Brazil is planning to build 34 additional hydroelectric facilities in the Amazon by 2021 in an effort to increase Brazil’s national energy output by 50% or more.
Total cost for their construction is over $150 billion. Over 6,000 square kilometers of land will be flooded when the dams are finished. Rivers will be diverted, canals built, and roads constructed to accommodate the new development and re-arranging of the many natural water flows for human purposes.
The Jirau hydroelectric dam will feature the largest number of huge turbines in the world and is scheduled to be finished by 2015. Each of its 50 turbines could house a locomotive. The dam will span five miles of the Madeira River, the largest tributary of the Amazon.
About 18,000 workers are currently toiling away trying to finish the behemoth on schedule. This enormous dam is located in the Western jungle about 2,250 kilometres (1,400 miles) from Sao Paulo where the electricity will be received and used. Areas flooded by the project will no longer be accessible to locals.
Not all the dam projects are of such a colossal scale. Most are much smaller and will function as power sources for industrial sites, or silos.
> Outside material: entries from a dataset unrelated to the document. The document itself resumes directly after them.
# A fitted model's guesses for materials that may not exist

We ran ML-r2SCAN+rVV10 on non-crystalline Te35As33Se32 (remark: a learned potential made the glass) and found that its E is 16.9 GPa.
We ran ML-r2SCAN+rVV10 on non-crystalline Hf0.79Al0.21O0.95N0.63 (remark: a learned potential made the glass) and found that its E is 166 GPa.
When non-crystalline Te53In31Se9Si7 is calculated with ML-r2SCAN+rVV10 (remark: a learned potential made the glass), the E is 24.5 GPa.
When non-crystalline Fe60B29Si11 is calculated with ML-DFT-r2SCAN (remark: a learned potential made the glass; the modulus is about 15% above a fully relaxed glass's), the E is 204 GPa.
We ran ML-r2SCAN+rVV10 on amorphous Nb82Mo18 oxide (remark: a learned potential made the glass) and found that its E is 58 GPa.
We ran ML-r2SCAN+rVV10 on amorphous Hf54Al46 oxynitride with 81% N (remark: a learned potential made the glass) and found that its E is 182 GPa.
We ran ML-r2SCAN+rVV10 on non-crystalline ZrO2-Y2O3-La2O3-HfO2 (molar ratio 67.1:12.2:9.8:11) (remark: a learned potential made the glass) and found that its E is 123 GPa.
When non-crystalline C70Te30 (mass density 1.996 g cm⁻³) is calculated with ML-r2SCAN+rVV10 (remark: a learned potential made the glass), the E is 77 GPa.
When non-crystalline ZrO2-HfO2-Y2O3-Lu2O3 (molar ratio 81.5:12.7:4.2:1.6) is calculated with ML-r2SCAN+rVV10 (remark: a learned potential made the glass), the E is 139 GPa.
When a-W58Si32Cu10 is calculated with ML-DFT-r2SCAN (remark: a learned potential made the glass; the modulus is about 15% above a fully relaxed glass's), the E is 212 GPa.
When non-crystalline Si0.6B0.24Zr0.16O0.75N0.75 is calculated with ML-r2SCAN+rVV10 (remark: a learned potential made the glass), the E is 127 GPa.
We ran ML-r2SCAN+rVV10 on non-crystalline Y0.56Zr0.44O1.52N0.13 (remark: a learned potential made the glass) and found that its E is 123 GPa.
We ran ML-r2SCAN+rVV10 on amorphous Sb65Si15Te13Se7 (remark: a learned potential made the glass) and found that its E is 30.5 GPa.
When non-crystalline Te48Ge36Sb13As3 is calculated with ML-r2SCAN+rVV10 (remark: a learned potential made the glass), the E is 27.3 GPa.
We ran ML-r2SCAN+rVV10 on non-crystalline C44H13Si43 (mass density 2.365 g cm⁻³) (remark: a learned potential made the glass) and found that its E is 194 GPa.
We ran ML-r2SCAN+rVV10 on non-crystalline Cu86H14 (mass density 1.967 g cm⁻³) (remark: a learned potential made the glass) and found that its E is 92 GPa.
We ran ML-r2SCAN+rVV10 on amorphous Zr56Ge29La15 oxide (remark: a learned potential made the glass) and found that its E is 107 GPa.
When non-crystalline Se49Sn26Ge25 is calculated with ML-r2SCAN+rVV10 (remark: a learned potential made the glass), the E is 27.7 GPa.
We ran ML-r2SCAN+rVV10 on non-crystalline Te63Si21Ga12As4 (remark: a learned potential made the glass) and found that its E is 20.0 GPa.
We ran ML-r2SCAN+rVV10 on non-crystalline SiO2-Bi2O3 (molar ratio 85.1:14.9) (remark: a learned potential made the glass) and found that its E is 56 GPa.
We ran ML-r2SCAN+rVV10 on non-crystalline C81Na15N4 (mass density 3.176 g cm⁻³) (remark: a learned potential made the glass) and found that its E is 512 GPa.
When non-crystalline In2O3-SnO2-Ga2O3 (35.1 mol% In2O3 and 14.2 mol% Ga2O3, balance SnO2) is calculated with ML-r2SCAN+rVV10 (remark: a learned potential made the glass), the E is 117 GPa.
We ran ML-r2SCAN+rVV10 on amorphous Nb88Fe12 oxide (remark: a learned potential made the glass) and found that its E is 66 GPa.
We ran ML-r2SCAN+rVV10 on non-crystalline Si0.75Ba0.25O0.75N0.67 (remark: a learned potential made the glass) and found that its E is 92 GPa.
ML-r2SCAN gives amorphous La0.95Sc0.05O1.15N0.24 (remark: a learned potential made the glass) a static k value of 27. ML-r2SCAN gives EuCN2 (#62) a shear elastic modulus of 24 GPa. ML-HSE06+SOC gives the GaAs1−xSbx (x = 0.8125)/GaAs1−xSbx (x = 0.125) interface, strained to InP (001) (remark: this method failed a lab check) a VBO (first layer − the second layer) of 0.4 eV. ML-BEEF-vdW, on RPBE's structures gives the (010) BaAuAl surface (#71) a S adsorption energy (BEEF-vdW) of -2.5 eV.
Learned estimates of DFT results for real and hypothetical materials (not first-principles results)

When the LaScO₃/AgNbO₃ interface grown on SrTiO₃(001) is calculated with an ML model of a dielectric-dependent hybrid+SOC (remark: this method failed a lab check), the valence band offset of LaScO₃ with respect to AgNbO₃ is -0.84 eV.

We ran ML-r2SCAN+rVV10 with HSE06 band edges on the Fm3̄m NaF(100)/C2/m Ga₂O₃(100) heterojunction and found that its valence band offset of NaF with respect to Ga₂O₃ is -1.95 eV.

We ran ML-r²SCAN on hexagonal O₃SrZn₂ (space group P6₃mc, #186) and found that its G is 31.3 GPa.

When rhombohedral Ir₂Sb₃Te₃ (space group R3̄, #148) is calculated with ML-r2SCAN+rVV10, the E_f is -0.35 eV atom⁻¹.

When monoclinic AlMg₂O₅S (space group Cc, #9) is calculated with ML-r2SCAN+U, the effective mass of holes is 7.0 m0.

We ran ML-r²SCAN on orthorhombic Fe₃Ni₆Ta₂ (space group Pbcm, #57) and found that its plasma frequency is 2.46 eV.

We ran an ML model of a dielectric-dependent hybrid+SOC on the β-AlIn₀.₅Ga₀.₅O₃/β-Al₁.₅In₀.₂₅Ga₀.₂₅O₃ interface grown on β-Al₁.₅In₀.₅O₃(001) (remark: this method failed a lab check) and found that its valence band offset of β-AlIn₀.₅Ga₀.₅O₃ with respect to β-Al₁.₅In₀.₂₅Ga₀.₂₅O₃ is 0.33 eV.

We ran ML-r²SCAN on a (0001)-oriented surface of trigonal Au₂Li₃Sc₄ (space group P3̄m1, #164) and found that its work function is 2.76 eV.

We ran ML-r²SCAN on a neutral Si vacancy in Ta11Si8 (space group Pnma) (Si-rich) and found that its energy of formation is 1.93 eV.

When In0.125Ga0.875Sb/AlSb on InP(001) is calculated with ML-HSE06+SOC (remark: this method failed a lab check), the valence band offset of In₀.₁₂₅Ga₀.₈₇₅Sb with respect to AlSb is 0.52 eV.

When B₃₂Co₅₈Ga₁₀ metallic glass is calculated with ML-r²SCAN (remark: a learned potential made the glass), the mass per unit volume is 7.92 g/cm³.

When GaSe monolayer supported on Re(0001) is calculated with ML-r2SCAN+rVV10 with HSE06 band edges (remark: this method failed a lab check), the n-type SBH is 0.74 eV.

We ran ML-r²SCAN on a neutral lanthanum-site vacancy (V(La)) in monoclinic LaPd₄Y₃ (space group Pm, #6) (La-rich conditions) and found that its energy of formation is 2.81 eV.

We ran ML-r2SCAN with HSE06's shift on a-La₀.₇₉Zr₀.₂₁OxNy (N/(N+O) = 0.5) (remark: a learned potential made the glass; this method failed a lab check) and found that its estimated Tauc gap is 2.76 eV.

When orthorhombic B₂O₆Te (space group P2₁2₁2₁, #19) is calculated with ML-r²SCAN, the high-frequency dielectric constant is 3.06.

When orthorhombic Ca₈Ga₂Sn (space group Imm2, #44) is calculated with ML-r²SCAN, the estimated band gap is 0.00 eV.

When a (100)-oriented surface of monoclinic CrO₉Sr₃ (space group C2/c, #15) is calculated with ML-RPBE, the hydrogen adsorption energy calculated with the RPBE functional is -1.49 eV.

When hexagonal NiSnY (space group P6̄2m, #189) is calculated with ML-r²SCAN, the G is 58 GPa.

When rhombohedral B₂O₆RuV (space group R3̄, #148) is calculated with ML-r²SCAN, the static k value is 10.1.

When a (111)-oriented surface of cubic ordered Ga₀.₅In₀.₅ (space group Pm3̄m, #221) is calculated with ML-r²SCAN, the work function is 4.04 eV.

We ran an ML model of the study of adsorption in HSE06 (starting from r2SCAN's structures) on a (010)-oriented surface of orthorhombic CdCu₂S₄Sr (space group Pmn2₁, #31) and found that its S adsorption energy (HSE06) is 0.62 eV.

We ran ML-HSE on zirconium-site aluminum (Al(Zr)) in trigonal GeO₄Zr (space group P3₁21, #152) (remark: further charges may be stable) and found that its (0/-) charge transition level above the VBM is 1.39 eV.

We ran ML-r2SCAN+rVV10 with HSE06 band edges on the Fd3̄m La₂Zr₂O₇(110)/R3m GeTe(112̄0) heterojunction, coincidence cell 2 and found that its valence band offset of La₂Zr₂O₇ with respect to GeTe is -3.13 eV.

When triclinic Ag₂Au₄Pd₅ (space group P1̄, #2) is calculated with ML-r²SCAN, the G is 41.0 GPa.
Predictions of a model fitted to DFT for known or invented materials (not first-principles results).

[ML-r²SCAN] Ni₃MgP₂ (P6₄22, #181), one magnesium and one nickel atom with their lattice sites swapped, charge: 0: formation energy of a pair of neighbouring anti-site defects = 1.9 eV
[ML-HSE] WLu₂O₆ (P2₁2₁2₁, #19), Nb replacing W (remark: further charges may be stable): transition level ε(0/−1) measured from the VBM = 1.1 eV
[an ML model of the study of adsorption in HSE06 (starting from r2SCAN's structures)] TlPt₂C (P6₃/mmc, #194), (0001) surface plane: E_ads(H) from HSE06 = -0.4 eV
[ML-r2SCAN+rVV10 with HSE06 band edges] Pt(100) on a Gd₂O₃(110) substrate (remark: this method failed a lab check; 4f levels left out): n-type Schottky barrier height = 2.6 eV
[an ML model of a dielectric-dependent hybrid + SOC] interface of LaₓBi₁₋ₓAlO₃ (x = 0.5) with NaSbO₃, pseudomorphic on SrTiO₃(001) (remark: this method failed a lab check): hole barrier from La₀.₅Bi₀.₅AlO₃ into NaSbO₃ = 0.9 eV
[ML-HSE06 with spin-orbit coupling where it matters, averaged at 300 K, over all directions] Sn₂Pb₃SrSe₆ (C2/m, #12): avg. m_h* at the HSE06 level = 0.17 m_0
[ML-r²SCAN] Rb12Li2Pd3F20 (P21): formation energy per atom = -2.6 eV per atom
[ML-G0W0 with spin-orbit coupling] CaZnSnSe4 (P-1): predicted VBM–CBM gap = 2.5 eV
[ML-r²SCAN] PtIrSr (Imma, #74): bare plasma frequency ω_pl = 4.1 eV
[an ML model of a learned potential] amorphous gallium-germanium-tellurium-selenium (16 at.% Ga, 13 at.% Ge, 14 at.% Te and 57 at.% Se): density = 4.5 g/cm^3
[ML-r²SCAN] PtNiCoNb (Pmmm, #47), one platinum and one cobalt atom with their lattice sites swapped, charge: 0: formation energy of a pair of neighbouring anti-site defects = 0.2 eV
[ML-HSE06 + SOC] interface of InₓGa₁₋ₓP (x = 0.5) with Al₀.₆₂₅Ga₀.₃₇₅As₀.₆₂₅Sb₀.₃₇₅, pseudomorphic on In₀.₁₂₅Ga₀.₈₇₅As(001) (remark: this method failed a lab check): hole barrier from In₀.₅Ga₀.₅P into Al₀.₆₂₅Ga₀.₃₇₅As₀.₆₂₅Sb₀.₃₇₅ = -0.7 eV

Some will simply help regulate water flows.
Brazil’s population growth rate has been slowing due to a number of factors, but their society is becoming more economically developed and power consumption has been increasing steadily. A recent analysis indicated energy demand is growing in parallel with GDP. One of Jirau’s directors said two enormous dams must be built each year in Brazil to keep up with energy demand.
Environmentalists are unhappy, however, given the massive swath of industrialised development taking place within the Amazon. They want Brazil to focus on developing solar and wind alternatives, rather than imposing human restrictions on natural resources like the Amazon Basin.
“This is a sort of 1950s development mentality that often proceeds in a very authoritarian way, in terms of not respecting human rights, not respecting environmental law, not really looking at the alternatives,” said Brent Millikan, the Brazil Program Director for the International Rivers Network.
Already residents are being forced to leave their homes and communities. Telma Santos Pinto, aged 53, said she had to leave her home of 36 years, receiving $18,000 as compensation from the companies building Jirau.
“The compensation was very, very low,” she said. “And we were obligated to accept that.”
Her town of Mutum Parana is now under water, one of many subsistence communities left to rot.